By: Annie Blakeley - Contributing columnist

Last week, parents and students received a phone call warning that there would be a “crackdown” on the school dress code. Little were they expecting for it to be so severe, despite past experiences.

I would start off by saying that the fault of this dysfunctional idea is not with the people who had the idea, nor with the people who carried it out, but simply the system itself. The chaotic system.

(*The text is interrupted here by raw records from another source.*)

Predictions of a model fitted to DFT (not first-principles results):

## La3ScSe6 (Cmc21), neutral Se vacancy
ML-r2SCAN+rVV10 results
ΔM_tot per vacancy: 0.010 μB

## Ba4Sb2S (Pnma), neutral S vacancy
ML-r2SCAN+rVV10 results
ΔM_tot per vacancy: 0.004 μB

## LuScIr2 intermetallic (P4/mmm), neutral iridium vacancy
ML-r²SCAN results
ΔM_tot per vacancy: 0.001 μB

## AgAl3Sb2Te2 (P-4m2), neutral tellurium vacancy
ML-r2SCAN+rVV10 results
ΔM_tot per vacancy: 0.005 μB

## Ti6CuGa5 (Cmmm), neutral Ti vacancy
ML-r²SCAN results
ΔM_tot per vacancy: 1.390 μB

## Be3Ga3Te4Se2 (C2), neutral Be vacancy
ML-r2SCAN+rVV10 results
ΔM_tot per vacancy: -0.001 μB

## Ba4NaAsS3 (P63/mmc), neutral As vacancy
ML-r²SCAN results
ΔM_tot per vacancy: 0.569 μB

## ZnAlCrS4 (zinc aluminum chromium sulfide) (P3m1), neutral sulfur vacancy
ML-r2SCAN+rVV10 results
ΔM_tot per vacancy: 0.159 μB

## PrAgSe2 (praseodymium silver selenide) (P2_1/c), neutral silver vacancy
ML-r²SCAN results
remark: 4f moments left out
ΔM_tot per vacancy: -0.003 μB

## Ni5PdAl2 intermetallic (P4/mmm), neutral aluminum vacancy
ML-r²SCAN results
ΔM_tot per vacancy: 1.769 μB

## Ti2MnS6 (titanium manganese sulfide) (P-31m), neutral sulfur vacancy
ML-r²SCAN results
ΔM_tot per vacancy: 1.359 μB

## Ni4Ga2N (nickel gallium nitride) (I4_1/amd), neutral nitrogen vacancy
ML-r²SCAN results
ΔM_tot per vacancy: 0.001 μB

Though I did not receive a uniform violation myself, I will attempt to speak of what began this following Tuesday. The morning of Tuesday, Oct. 31, every first-block teacher inspected uniforms. IDs, belts, shirts and jackets were the focus of said crackdown. All IDs were to be visibly worn. otherwise — regardless of whether you had one or not — you were sent to the cafeteria. Belts were expected to be worn by everyone, even those whom you could not see their waists as they were wearing a jacket. Many teachers forced their students to lift up their jackets in order to check. Others however, were expected to tell the truth. Those who were truthful and claimed not to be wearing a belt were sent to the cafeteria.

A student, a friend of mine, happened to tell the truth of her missing belt — though everyday but that day she’d worn a belt. In a fit to get out the door she’d forgotten it. She was assigned detention.

Apparently, the school policy on jackets is a lot more strict than we know. Sweaters are banned, however sweatshirts and cardigans are allowed. If wearing a hoodie, one may wear a school-colored T-shirt underneath, however, and jacket that does not have a hood is required to have a colored shirt under it.

Any students who did not follow these guidelines were taken from their first-block class and forced to wait in line for judgment on their attire. Some students received after-school detention, while others were given a warning and a pass in class. Hoodies and shirts were distributed to students who were lacking them and first block was pulled out of their schedule. Again, students were checked in second, third and fourth block where they were pulled from class and sent to the cafeteria.

A crackdown on the school uniform I do not mind. A system that is contradictory, time wasteful and disorderly is improper of the school system. In the future, I hope we can carry out our policies from the beginning of the year in our usual fashion.

Annie Blakeley is a sophomore at Richmond Senior High School, is a band and chorus student and a member of First United Methodist Church in Hamlet.